Andrew Pastirik's lawyer made the argument during opening statements in his trial in federal court. Pastirik is not charged with killing the pedestrian. Instead, he's accused of causing more than $1,000 in damage to the government-owned Toyota Land Cruiser he was driving. If convicted, Pastirik could face up to 10 years in prison.
Prosecutor Pragna Soni told the judge hearing the case in place of a jury that the government's evidence would show Pastirik was drunk when he hit 34-year-old Zimbabwe national Alois Pedzisai Matyoramhinga in the capital of Harare.
"It was the kind of damage that cannot be undone," she said.
Pastirik's attorney, Joseph McCarthy, said his client had largely stopped drinking hours earlier and spent much of the night helping a friend who was a Marine safely get home. He said it was dark in the early morning hours of Oct. 18, 2008, when Pastirik hit the man, who was wearing dark clothing and had dark skin. And he said Pastirik swerved the best he could but an oncoming car prevented him from going farther.
McCarthy said when his client, who worked in the State Department's Diplomatic Security Service, arrived home and saw the vomit on the front of his car he realized he had hit the man and that the accident was more serious than he thought.
Witnesses who testified Monday didn't agree on whether Pastirik was drunk on the night of the crash. Pastirik's former mother-in-law, who he called shortly after the accident, said he did not sound drunk on the phone. A man who saw Pastirik before he got on the road, meanwhile, said he had poured both of them two to three shots of vodka and pineapple juice at the Marine House where the Marines who guard the embassy in Zimbabwe are stationed.
He said he urged Pastirik not to drive, but that Pastirik was only "a little impaired," not drunk. Pastirik's lawyer said the drink sometime after 3 a.m. was his client's only one since around midnight and he had driven without difficulty earlier in the night.

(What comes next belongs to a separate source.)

At the r²SCAN level, ZrPtC (F$\bar{4}$3m) shows a V/N of 16.4 Å³ per atom. According to r2SCAN+U, LaVO$_3$ (I4/mcm) has a V/N of 12.1 Å³ per atom. In the lab, LaVO3 (Pnma) shows a volume of 12.11 Å³/atom (diffraction). At the r2SCAN+D4 level, Zr3Ir3BiSb2 (P3m1) shows a V/N of 21.4 Å³ per atom. According to r²SCAN, PrFeO$_3$ (I4/mmm) has a V/N of 11.9 Å³ per atom. When PrFeO3 (Pnma) is measured, the volume is 11.90 Å³/atom (diffraction). According to GGA-PBE, Fe$_2$O$_2$(CO$_3$) (Imm2) has a V/N of 11.3 Å³ per atom. At the r²SCAN level, Ca$_3$AgRuO$_6$ (R$\bar{3}$c) shows a V/N of 12.7 Å³ per atom. According to r²SCAN, LaNi$_9$Si$_2$ (I4$_1$/amd) has a V/N of 12.3 Å³ per atom. At the r²SCAN level, Ce$_2$Lu$_2$O$_7$ (P$\bar{4}$m2) shows a V/N of 13.9 Å³ per atom. At the r²SCAN level, Ni$_4$GaGe (Pmn2$_1$) shows a V/N of 11.4 Å³ per atom. According to GGA-PBE, KTe (P$\bar{6}$2m) has a V/N of 44.0 Å³ per atom. In experiments on it, the volume is 43.66 Å³/atom (diffraction). According to r²SCAN, Rb$_2$AuIn (Cmcm) has a V/N of 41.5 Å³ per atom. At the GGA-PBE level, FeScSbO$_6$ (P4$_2$nm) shows a V/N of 11.1 Å³ per atom. According to r²SCAN, Na$_2$Ni$_3$(PO$_4$)$_2$(OH)$_2$ (C2/m) has a V/N of 10.1 Å³ per atom. At the GGA-PBE level, Co$_2$NiSi$_6$ (P$\bar{3}$m1) shows a V/N of 12.9 Å³ per atom. At the PBE0 level, SrPb3F8 (Pm) shows a V/N of 16.1 Å³ per atom. At the GGA-PBE level, Sc$_2$NiSi$_2$ (C2/m) shows a V/N of 16.3 Å³ per atom. At the GGA-PBE level, Li$_2$BeCl$_4$ (Ama2) shows a V/N of 23.2 Å³ per atom. At the r²SCAN level, TeO$_2$ (P2$_1$/c) shows a V/N of 17.0 Å³ per atom. Measurements on TeO2 (P41212) find a volume of 14.70 Å³/atom (diffraction). At the r2SCAN+rVV10 level, Tl$_3$BiCl$_6$ (P2$_1$/c) shows a V/N of 31.0 Å³ per atom. According to GGA-PBEsol, SrMnSiTe$_4$ (I$\bar{4}$) has a V/N of 31.8 Å³ per atom. At the r²SCAN level, Mg$_2$ScO$_2$(BO$_3$) (P2/m) shows a V/N of 10.0 Å³ per atom. According to r²SCAN, BeB$_2$ON$_2$ (Cmc2$_1$) has a V/N of 6.3 Å³ per atom. At the r²SCAN level, Ba2YF7 (P21) shows a V/N of 17.3 Å³ per atom. According to r2SCAN+U+rVV10, Mn3W2Br12 (P2/m) has a V/N of 28.7 Å³ per atom.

A U.S. embassy security official who photographed the damage to Pastirik's car, however, said Pastirik slurred his words, dragged his feet and smelled so strongly of alcohol that she took a step back. The woman, Jonica Brooke Hogenson-Counts, described vomit on Pastirik's car as going up the hood and windshield and said he repeated the words "This is bad."
She said Pastirik told her he saw the man and swerved and that he felt an impact but thought he'd hit an animal or pothole or just brushed the pedestrian.
The trial is expected to last two days.